[THE TASK]: Below is a listing. Set down exactly the lines from the one containing "When MnRu2Ga intermetallic" through the one containing "When MgVCl6 (magnesium", both ends included, and leave out the rest.

[EXERCISE DATA]:
------------------------------------------------------------------------
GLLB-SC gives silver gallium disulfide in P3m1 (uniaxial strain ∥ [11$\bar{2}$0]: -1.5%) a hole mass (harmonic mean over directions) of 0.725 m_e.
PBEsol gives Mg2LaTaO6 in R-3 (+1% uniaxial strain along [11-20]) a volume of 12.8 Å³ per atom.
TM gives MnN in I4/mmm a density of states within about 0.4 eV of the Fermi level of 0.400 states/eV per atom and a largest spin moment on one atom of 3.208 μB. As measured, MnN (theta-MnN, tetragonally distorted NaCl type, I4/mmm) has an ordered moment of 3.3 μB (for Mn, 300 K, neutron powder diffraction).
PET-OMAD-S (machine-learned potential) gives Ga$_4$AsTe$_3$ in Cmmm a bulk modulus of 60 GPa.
------------------------------------------------------------------------
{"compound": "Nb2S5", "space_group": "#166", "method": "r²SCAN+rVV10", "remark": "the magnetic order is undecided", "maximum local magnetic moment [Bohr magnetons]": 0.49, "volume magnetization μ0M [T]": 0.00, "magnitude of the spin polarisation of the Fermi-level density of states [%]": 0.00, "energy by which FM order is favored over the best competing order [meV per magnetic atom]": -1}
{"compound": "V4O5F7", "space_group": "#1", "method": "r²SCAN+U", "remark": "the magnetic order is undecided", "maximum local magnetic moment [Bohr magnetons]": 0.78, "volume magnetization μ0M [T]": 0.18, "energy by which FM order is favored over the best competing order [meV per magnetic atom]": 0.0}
------------------------------------------------------------------------
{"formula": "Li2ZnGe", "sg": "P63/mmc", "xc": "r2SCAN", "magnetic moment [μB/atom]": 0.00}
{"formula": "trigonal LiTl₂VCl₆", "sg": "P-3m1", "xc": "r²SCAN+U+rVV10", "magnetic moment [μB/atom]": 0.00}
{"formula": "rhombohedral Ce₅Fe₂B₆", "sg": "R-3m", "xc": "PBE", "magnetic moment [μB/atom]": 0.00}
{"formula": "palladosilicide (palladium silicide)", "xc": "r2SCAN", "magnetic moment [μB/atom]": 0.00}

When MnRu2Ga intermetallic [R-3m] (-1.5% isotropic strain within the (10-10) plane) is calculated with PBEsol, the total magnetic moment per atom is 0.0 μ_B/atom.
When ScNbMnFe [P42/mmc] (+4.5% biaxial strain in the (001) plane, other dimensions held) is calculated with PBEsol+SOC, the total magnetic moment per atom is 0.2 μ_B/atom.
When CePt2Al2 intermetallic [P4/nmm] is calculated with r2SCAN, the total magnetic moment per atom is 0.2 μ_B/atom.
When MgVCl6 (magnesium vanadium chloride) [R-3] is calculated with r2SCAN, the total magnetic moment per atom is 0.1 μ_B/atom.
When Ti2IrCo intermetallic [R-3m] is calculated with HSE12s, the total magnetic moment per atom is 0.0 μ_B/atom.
------------------------------------------------------------------------
[TASK OUTPUT]:
When MnRu2Ga intermetallic [R-3m] (-1.5% isotropic strain within the (10-10) plane) is calculated with PBEsol, the total magnetic moment per atom is 0.0 μ_B/atom.
When ScNbMnFe [P42/mmc] (+4.5% biaxial strain in the (001) plane, other dimensions held) is calculated with PBEsol+SOC, the total magnetic moment per atom is 0.2 μ_B/atom.
When CePt2Al2 intermetallic [P4/nmm] is calculated with r2SCAN, the total magnetic moment per atom is 0.2 μ_B/atom.
When MgVCl6 (magnesium vanadium chloride) [R-3] is calculated with r2SCAN, the total magnetic moment per atom is 0.1 μ_B/atom.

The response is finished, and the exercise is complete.